Survivors and victims’ relatives began to arrive on Giglio for a commemoration on Sunday for the 32 passengers and crew who perished that night on a ship twice the size of the Titanic. A total of 296 Filipinos were on board as crewmembers when the 17-deck cruise ship sunk.
“It’s not easy to return,” said Kevin Rebello, whose brother was a waiter on the Costa Concordia and is still officially reported as missing.
“I was looking at the ship when I was coming in on the ferry. It brought back memories of those days…. I have still not found peace,” he said.
The liner crashed into a group of rocks just off Giglio, veered sharply and keeled over just as many passengers were sitting down for supper on the first night of a Mediterranean cruise.
Salvage workers have been labouring around the clock for months to stabilise the wreck and eventually refloat it and tow it away in an operation that has never been attempted before.
The removal has been hit by delays but the head of Italy’s civil protection agency, Franco Gabrielli, said it would happen by September at the latest.
“The programme envisages the definitive removal by September,” Gabrielli told reporters on the island, underlining that the operation was “exceptional”.
Franco Porcellacchia, an executive from ship owner Costa Crociere who is overseeing the project, said the budget had increased from $300 million to $400 million (300 million euros) and could rise further.
Nick Sloane, a representative of US salvage giant Titan which is working together with Italian partner Micoperi on the project, said the actual refloating of the ship could happen by July.
“The most difficult part lies ahead. Refloating the boat should only take six hours, but the weight of the shifting water inside the ship as we right it must be extremely carefully controlled,” he said.
Meanwhile marquees to host the more than 100 survivors expected at the ceremony have sprung up along the Tuscan island’s port, just a few hundred yards from where the ship capsized with 4,229 people from 70 countries on board.

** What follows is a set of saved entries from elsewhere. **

DFT results

Crystal, System, Functional, Remark, Result
"hydroxylated (-111) surface of monoclinic ZrO2, with 4.5 bridging OH groups per nm²", "reaction [C2H5O]* + HfCl4 → Cl* + [C2H5O]HfCl3* at a full inhibitor layer of ethanol (bound by EtOH + OH* → C2H5O* + H2O; 4.5 per nm²), 1.33 nm² cell, gas at 10 Pa", transition-state theory on ωB97M-V//r²SCAN+rVV10, "not checked against measurements; from a constrained structure, not a true saddle; with estimated vibrations", log10 γ (γ = reaction probability per collision) at 250 °C 0.0
"OH-covered Cu2O(100) (5.6 bridging OH per nm²), a model for native Cu oxide", "reaction O-H* + MoF6 → O-MoF5* + HF, 1.43 nm² cell, gas at 10 Pa", transition-state theory on HSE06-D3(BJ)//r²SCAN+rVV10, r2SCAN+rVV10 missed its lab check on sticking probabilities; a spin crossing wasn't calculated, log10 γ (γ = reaction probability per collision) at 250 °C 0.0
pristine Pt(111), "reaction [C2H3O2]* + MoCl5 → Cl* + [C2H3O2]MoCl4* at a full inhibitor layer of acetic acid (bound by AcOH → C2H3O2* + ½ H2; 7.2 per nm²), 1.67 nm² cell, gas at 10 Pa", transition-state theory on optB88-vdW//r²SCAN+rVV10, not checked against measurements; an unconfirmed saddle; each molecule is taken to wait as the bound ion; with estimated vibrations, log10 γ (γ = reaction probability per collision) at 400 °C -15.9
clean (100)-oriented TiN surface, "reaction [C6H6N]* + Mo(NMe2)4 → NMe2* + [C6H6N]Mo(NMe2)3 (Mo(NMe2)4 = tetrakis(dimethylamido)molybdenum) at a full inhibitor layer of aniline (bound by aniline → C6H6N* + ½ H2; 4.5 per nm²), 1.78 nm² cell, gas at 10 Pa", transition-state theory on r²SCAN+rVV10, "not checked against measurements; from a constrained structure, not a true saddle; with estimated vibrations", log10 γ (γ = reaction probability per collision) at 250 °C -44.6
gas-phase protolysis NiCp2 + HI → NiCpI + CpH, -, transition-state theory with Eckart tunneling on ωB97M-V//ωB97X-D3(BJ), this method missed its lab check on rates, decadic logarithm of the fraction of reactive collisions in the infinite-pressure limit at 100 °C -13.6; decadic logarithm of the fraction of reactive collisions in the infinite-pressure limit at 200 °C -11.4; decadic logarithm of the fraction of reactive collisions in the infinite-pressure limit at 300 °C -10.0; decadic logarithm of the fraction of reactive collisions in the infinite-pressure limit at 400 °C -9.0
bimolecular gas-phase addition step BCl3 + MoOCl4 → Mo(BCl2O)Cl5, -, transition-state theory with Eckart tunneling on ωB97M-V//ωB97X-D3(BJ), not checked against measurements; may be far slower at low pressure, decadic logarithm of the fraction of reactive collisions in the infinite-pressure limit at 100 °C -14.1; decadic logarithm of the fraction of reactive collisions in the infinite-pressure limit at 200 °C -12.4; decadic logarithm of the fraction of reactive collisions in the infinite-pressure limit at 300 °C -11.3; decadic logarithm of the fraction of reactive collisions in the infinite-pressure limit at 400 °C -10.5
gas-phase reaction MoO2Br2 + cyclo[OSiH2OSiH2OSiH2] → MoO2(OSiH2OSiH2OSiH2Br)Br, second reactant: a molecular model of a siloxane ring of three Si; surface modeled: silica, transition-state theory with Eckart tunneling on ωB97M-V//ωB97X-D3(BJ), not checked against measurements, decadic logarithm of the fraction of reactive collisions in the infinite-pressure limit at 100 °C -18.0; decadic logarithm of the fraction of reactive collisions in the infinite-pressure limit at 200 °C -15.4; decadic logarithm of the fraction of reactive collisions in the infinite-pressure limit at 300 °C -13.7; decadic logarithm of the fraction of reactive collisions in the infinite-pressure limit at 400 °C -12.5
a-Si3N4 surface bearing 4.3 NH2 groups and 4.3 NH groups per nm², "reaction N-H* + TaCl5 → N-TaCl4* + HCl, 1.16 nm² cell, gas at 10 Pa", transition-state theory on ωB97M-V//r²SCAN+rVV10, r2SCAN+rVV10 missed its lab check on sticking probabilities; its edge-sharing tetrahedra may be unusually reactive; one patch of a glass that a learned potential made; the slab has a lower form, log10 γ (γ = reaction probability per collision) at 250 °C 0.0
"MoOCl4 + CO → MoCl4 + CO2 (O transfer, gas phase)", -, transition-state theory with Eckart tunneling on ωB97M-V//ωB97X-D3(BJ), "this method missed its lab check on rates; needs a change of spin, so may be far slower; a far lower saddle may exist", high-pressure-limit log₁₀(reaction efficiency per collision) on the singlet PES at 100 °C -27.8; high-pressure-limit log₁₀(reaction efficiency per collision) on the singlet PES at 200 °C -22.9; high-pressure-limit log₁₀(reaction efficiency per collision) on the singlet PES at 300 °C -19.7; high-pressure-limit log₁₀(reaction efficiency per collision) on the singlet PES at 400 °C -17.4
gas-phase proton-transfer reaction Al(CH3)3 + HCl → Al(CH3)2Cl + CH4, -, transition-state theory with Eckart tunneling on ωB97M-V//ωB97X-D3(BJ), "this method missed its lab check on rates; overstated, as the saddle lies below the reactants", decadic logarithm of the fraction of reactive collisions in the infinite-pressure limit at 100 °C -3.9; decadic logarithm of the fraction of reactive collisions in the infinite-pressure limit at 200 °C -3.8; decadic logarithm of the fraction of reactive collisions in the infinite-pressure limit at 300 °C -3.7; decadic logarithm of the fraction of reactive collisions in the infinite-pressure limit at 400 °C -3.7
gas-phase oxidative addition Ru(cymene) + H2O → RuH(cymene)(OH), cymene: p-cymene, transition-state theory with Eckart tunneling on ωB97M-V//ωB97X-D3(BJ) (ωB97X-V for some structures), "this method missed its lab check on rates; needs a change of spin, so may be far slower; may be far slower at low pressure", log10 of the fraction of collisions that react via the triplet pathway at 100 °C in the high-pressure limit -9.6; log10 of the fraction of collisions that react via the triplet pathway at 200 °C in the high-pressure limit -8.6; log10 of the fraction of collisions that react via the triplet pathway at 300 °C in the high-pressure limit -7.9; log10 of the fraction of collisions that react via the triplet pathway at 400 °C in the high-pressure limit -7.3
Rh(CH2CHCH2)(CO)2 + Al(CH3)3 → Rh(CH3)(CO)2 + Al(CH2CHCH2)(CH3)2 (gas-phase ligand exchange), -, transition-state theory with Eckart tunneling on ωB97M-V//ωB97X-D3(BJ), "not checked against measurements; in ωB97M-V at 300 °C it's limited by the products' separation, so only an upper bound", decadic logarithm of the fraction of reactive collisions in the infinite-pressure limit at 100 °C -19.9; decadic logarithm of the fraction of reactive collisions in the infinite-pressure limit at 200 °C -15.4; decadic logarithm of the fraction of reactive collisions in the infinite-pressure limit at 300 °C -12.4; decadic logarithm of the fraction of reactive collisions in the infinite-pressure limit at 400 °C -10.4
pristine Mo(110), "reaction MoO2Cl2 → MoO2Cl* + Cl* at a full inhibitor layer of butyl(dimethylamino)dimethylsilane (bound by SiMe2(nBu)(NMe2) → SiC8H20N* + ½ H2; 2.0 per nm²), less one molecule per cell,, 1.54 nm² cell, gas at 10 Pa", transition-state theory on rev-vdW-DF2//r²SCAN+rVV10, not checked against measurements; an upper limit; with estimated vibrations, log10 γ (γ = reaction probability per collision) at 400 °C 0.0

Mayor Sergio Ortelli said islanders were keen to welcome back those who lived through that night, even though Costa Crociere asked survivors to stay away from the commemoration because of logistics.
Many of them had sought shelter in local homes and a church in the port after being pulled shivering from the freezing sea after a panicky evacuation.

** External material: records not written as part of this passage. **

orthorhombic NbRhIrPt [Pmmm, #47] by DFT (r2SCAN) → elastic constant (C44) 186 GPa, elastic constant (C55) 192 GPa, elastic constant (C66) 187 GPa
triclinic K₂HgZn₂H₆ [P1̄, #2] by r²SCAN shifted to the HSE06 gap → refractive index at 589 nm (at 40° from b) 1.85, refractive index at 589 nm (nearly perpendicular to the bc plane) 1.87, refractive index at 589 nm (at 51° from c) 2.01
HfV2 [I4/mmm] by DFT (r2SCAN) → interband ε2 (3 eV) 16, interband ε2 (5 eV) 9.8
triclinic Li₄MnTiW₂O₁₂ [P1, #1] by r²SCAN+U → electron mass (at 14° from b) 0.66 m_e, electron mass (at 14° from a) 0.90 m_e, electron mass (normal to the ab plane) 9.0 m_e
monoclinic CrTiO₄ [P2₁/c, #14] by r²SCAN+U → elastic constant (C44) 157 GPa, elastic constant (C55) 106 GPa, elastic constant (C66) 206 GPa, elastic constant (C15) 36.4 GPa, elastic constant (C25) -16.8 GPa, elastic constant (C35) 21.4 GPa
triclinic C₅H₁₅NO₆P₂ [P1̄, #2] by r²SCAN+rVV10 → shear modulus 7.5 GPa, Young's modulus 18.9 GPa, Poisson ratio 0.26, density 1.69 g/cm³, hydrostatic bulk modulus 9.8 GPa, universal anisotropy index 3.9
CaLaGa3 [Cmcm] by DFT (r2SCAN) → mean interband ε2 from 800 to 2500 nm 21
hexagonal Y₆ZnSn₂ [P6̄2m, #189], 119Sn Mössbauer effect by DFT (r2SCAN) → isomer shift against CaSnO3 or SnO2 (Sn) 1.75 mm/s, quadrupole splitting (Sn) -0.39 mm/s, field gradient Vzz (Sn) 4.76 ×10²¹ V/m², field gradient's asymmetry (Sn) 0.00
monoclinic RhBiSb [P2₁/c, #14] by DFT (r2SCAN) → field gradient Vzz (Rh) 5.07 ×10²¹ V/m², field gradient's asymmetry (Rh) 0.63, field gradient Vzz (Bi) -49.8 ×10²¹ V/m², field gradient's asymmetry (Bi) 0.81, quadrupole coupling size (Bi) 508 MHz, highest NQR line (Bi) 80.0 MHz
orthorhombic RhIrO₄ [Cmmm, #65] by DFT (r2SCAN) → states at Fermi level with spin-orbit coupling 0.40 per eV per atom, cohesive energy with spin-orbit coupling 4.84 eV/atom
monoclinic Cr₂Mn₄Ga₃N₃ [C2/c, #15] by DFT (r2SCAN) → resistivity times mean free path along worst axis 48.6 ×10⁻¹⁶ Ω m²
monoclinic Ac₂ScVO₆ [P2₁/c, #14] by r²SCAN+U → field gradient Vzz (Sc) 0.66 ×10²¹ V/m², field gradient's asymmetry (Sc) 0.78, quadrupole coupling size (Sc) 3.53 MHz, highest NQR line (Sc) 0.709 MHz, field gradient Vzz (Ac) -21.1 ×10²¹ V/m², field gradient's asymmetry (Ac) 0.39
trigonal Zr₄Sn₂CN [P3̄m1, #164] by DFT (r2SCAN) → mean Bader charge (Zr) 1.55 e, mean Bader charge (Sn) -1.02 e, mean Bader charge (C) -2.20 e, mean Bader charge (N) -1.98 e
BiSb3Te6 [Cm] by r²SCAN+rVV10 → field gradient Vzz (Bi) 5.22 ×10²¹ V/m², field gradient's asymmetry (Bi) 0.34, quadrupole coupling size (Bi) 53.2 MHz, highest NQR line (Bi) 8.78 MHz
NaTlCaO3 [P21/m] by DFT (r2SCAN) → energy above hull 25 meV/atom, cohesive energy 4.15 eV/atom, density 6.38 g/cm³, formation energy with spin-orbit coupling -1.841 eV/atom
RbBa(NH2)3 [C2/c] by r²SCAN with spin–orbit coupling → valence spin splitting 0.00 meV, valence spin splitting coefficient α 0.00 eV Å, conduction spin splitting 0.00 meV, conduction spin splitting coefficient α 0.00 eV Å
trigonal HfMo₃Fe₈ [P3m1, #156] by DFT (r2SCAN) → magnetisation 1.49 T, spin polarisation at Fermi level 16 %
triclinic C₆H₁₃N₃O₁₁P₂Zn₂ [P1̄, #2] by r²SCAN+rVV10 → theoretical least direct gap 5.04 eV
tetragonal ScAu₄Zn₃ [P4/mmm, #123] by DFT (r2SCAN) → mean Bader charge (Sc) 1.69 e, mean Bader charge (Au) -0.83 e, mean Bader charge (Zn) 0.55 e
tetragonal Fr₄RhO₅ [I4, #79] by DFT (r2SCAN) → energy above hull 14 meV/atom, density 7.29 g/cm³, formation energy with spin-orbit coupling -1.141 eV/atom
tetragonal Sr₂CuRhO₆ [I4/m, #87] by DFT (r2SCAN) → mean spins with what they induce (Cu) 1.41 μB, mean spins with what they induce (Rh) 2.58 μB
Ba8Ca2Mg [C2/m] by DFT (r2SCAN) → elastic constant (C46) -2.1 GPa
orthorhombic KLi₂CrH₆ [Pnnm, #58] by DFT (r2SCAN) → volume 11 Å³ per atom
tetragonal Co₂Pd₉Cu [P4/mmm, #123] by DFT (r2SCAN) → volume 14 Å³ per atom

“The idea is to exorcise a horrible episode, and to share the pain and drama of those who lost a loved one,” Ortelli said.

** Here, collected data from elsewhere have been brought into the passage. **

Computed values

La_Hf + V_O complex at the (100)-plane 180° domain wall in Pca2₁ orthorhombic HfO2, DW with no tetragonal-mode reversal or polar-layer shift, charge state +1, complex at (0, 0, 0) and (0.25, -0.25, -0.25) of the nonpolar parent, 3-coordinate O site, 51 Å² of DW per complex
functional: r2SCAN+rVV10
shortest bond of La (at its best place at the wall): 2.26 Å
Bader charge of La (at its best place at the wall): 2.11 e
shortest bond of La (in its preferred domain): 2.27 Å
Bader charge of La (in its preferred domain): 2.11 e

La_Hf + V_O complex at the (100)-plane 180° domain wall in Pca2₁ orthorhombic Hf0.5Zr0.5O2, tetragonal distortion pattern reversed, polar layers aligned, cation layers alternating along c, charge state +1, defect pair at (0, 0, 0) and (-0.25, -0.25, 0.25) in the nonpolar parent cell, 3-fold coordinated O site, wall area 51 Å² per pair
functional: r2SCAN+rVV10
shortest bond of La (at its best place at the wall): 2.24 Å
Bader charge of La (at its best place at the wall): 2.12 e
shortest bond of La (in its preferred domain): 2.26 Å
Bader charge of La (in its preferred domain): 2.11 e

DFT results

RhO(OH) (rhodium(III) oxide hydroxide) (space group Pnma, orthorhombic), NM calculation | r²SCAN+U | cell volume per atom 8.7 A^3/atom
Ca<sub>2</sub>ReAgH<sub>6</sub> (space group Fm-3m, cubic) | hybrid DFT (HSE06) | calculated energy band gap 1.89 eV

“Many survivors and relatives of victims have returned to thank us, and share their memories with us. Some, a year on, still send us emails,” he said.
The commemorations on Sunday will include replacing where it once stood the rock that the ship crashed into and tore away. There will then be a mass.
Father Lorenzo Pasquotti said he would display objects that survivors left behind — life jackets, emergency blankets, even discarded rolls of bread — next to the altar, underneath a Madonna statue salvaged from the ship’s chapel.
Flowers and candles line the aisles of the church, where extra pews have been squeezed in for survivors, salvage workers and government officials.
Rebello said he hoped the ceremony would not be overshadowed by talk about the Concordia’s infamous captain Francesco Schettino.
Schettino is accused of causing the crash through reckless seamanship and then abandoning ship before all the passengers had been rescued.
He is one of 10 people under investigation, including other crew members and three executives from Costa Crociere.
Rebello said he had spoken to Schettino by phone several times, because the Italian captain knew his brother personally.
“I’m not expecting answers from him. I’ve forgiven him,” he said.